We're back for a new round of Dreamstime's Field of View and many thanks for your help in making last month's Field of View campaign such a success! You can see the result of all your great input HERE.

Together you helped create a great resource for the general photographer community as well as promote Dreamstime to drive traffic to the site. Now we'd like to call on you again, for help with the next month's campaign. As Earth Day is fast approaching (April 22), we have chosen an overarching nature theme for these questions. We look forward to hearing your tips on capturing all the beauty that nature has to offer!

Here's the first question:

What are your top tips for capturing detail in nature (individual blades of grass, the texture of tree bark, etc)?

━━━━

▸ Instructions for the task:
According to the Field of View announcement, what overarching theme was chosen for the new set of questions?

━━━━

## PdAg2Al6 (space group Immm, orthorhombic)
DFT-r2SCAN results
states at the Fermi level: 0.32 per eV per atom

## RhZn2 (space group Cmcm, orthorhombic)
DFT-r2SCAN results
states at the Fermi level: 0.21 per eV per atom

## PdGe12Si16P3 (space group P1, triclinic)
DFT-r2SCAN results
states at the Fermi level: 0.12 per eV per atom

## SrPd2Al9 (space group I4_1/amd, tetragonal)
DFT-r2SCAN results
states at the Fermi level: 0.39 per eV per atom

## Ca2Pt3CuSn4 (space group P-4m2, tetragonal)
DFT-r2SCAN results
states at the Fermi level: 0.40 per eV per atom

## CrRh4Ga3 (space group R-3m, rhombohedral)
DFT-r2SCAN results
states at the Fermi level: 0.37 per eV per atom

## LaCo3Si2 (space group Imma, orthorhombic)
DFT-r2SCAN results
states at the Fermi level: 0.24 per eV per atom

## Ba6Pd2TlBr3 (space group C2/m, monoclinic)
r²SCAN+rVV10 results
states at the Fermi level: 0.48 per eV per atom

## ThSc3Ru4 (space group R-3m, rhombohedral)
DFT-r2SCAN results
states at the Fermi level: 0.41 per eV per atom

## Mg3Ge2 (space group P4_32_12, tetragonal)
DFT-r2SCAN results
states at the Fermi level: 0.25 per eV per atom

## MnIr3 (space group C2/m, monoclinic)
DFT-r2SCAN results
states at the Fermi level: 0.68 per eV per atom

## V2W4Mo3 (space group P-3m1)
DFT-r2SCAN results
states at the Fermi level: 0.44 per eV per atom

## V2Co3Pt4 (space group C2/m, monoclinic)
DFT-r2SCAN results
states at the Fermi level: 0.78 per eV per atom

## Ca4PdZn3 (space group Pmm2, orthorhombic)
DFT-r2SCAN results
states at the Fermi level: 0.66 per eV per atom

## manganese distannide (space group I4/mcm, tetragonal)
DFT-r2SCAN results
states at the Fermi level: 0.36 per eV per atom

## Ag6Zn4Al (space group Cmcm)
DFT-r2SCAN results
states at the Fermi level: 0.22 per eV per atom

## Co3Ni12Al (space group P4/mmm, tetragonal)
DFT-r2SCAN results
states at the Fermi level: 0.87 per eV per atom

## LaMgCu17 (space group R3m, rhombohedral)
DFT-r2SCAN results
states at the Fermi level: 0.31 per eV per atom

## Ca5(AsO4)3(O2) (space group P6_3/m, hexagonal)
DFT-r2SCAN results
states at the Fermi level: 0.050 per eV per atom

## ZrCoAl (space group Pnma)
DFT-r2SCAN results
states at the Fermi level: 0.65 per eV per atom

## Li4AgNp3Se8 (space group R-3m, rhombohedral)
DFT-r2SCAN results
states at the Fermi level: 0.23 per eV per atom

## Ca2MnPt2 (space group Immm)
DFT-r2SCAN results
states at the Fermi level: 0.47 per eV per atom

## BaCu2BSe4 (space group I-42m)
DFT-r2SCAN results
states at the Fermi level: 0.60 per eV per atom

## niobium ditelluride (space group R-3m, rhombohedral)
r²SCAN+rVV10 results
states at the Fermi level: 0.38 per eV per atom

━━━━

▸ Expected output:
Nature.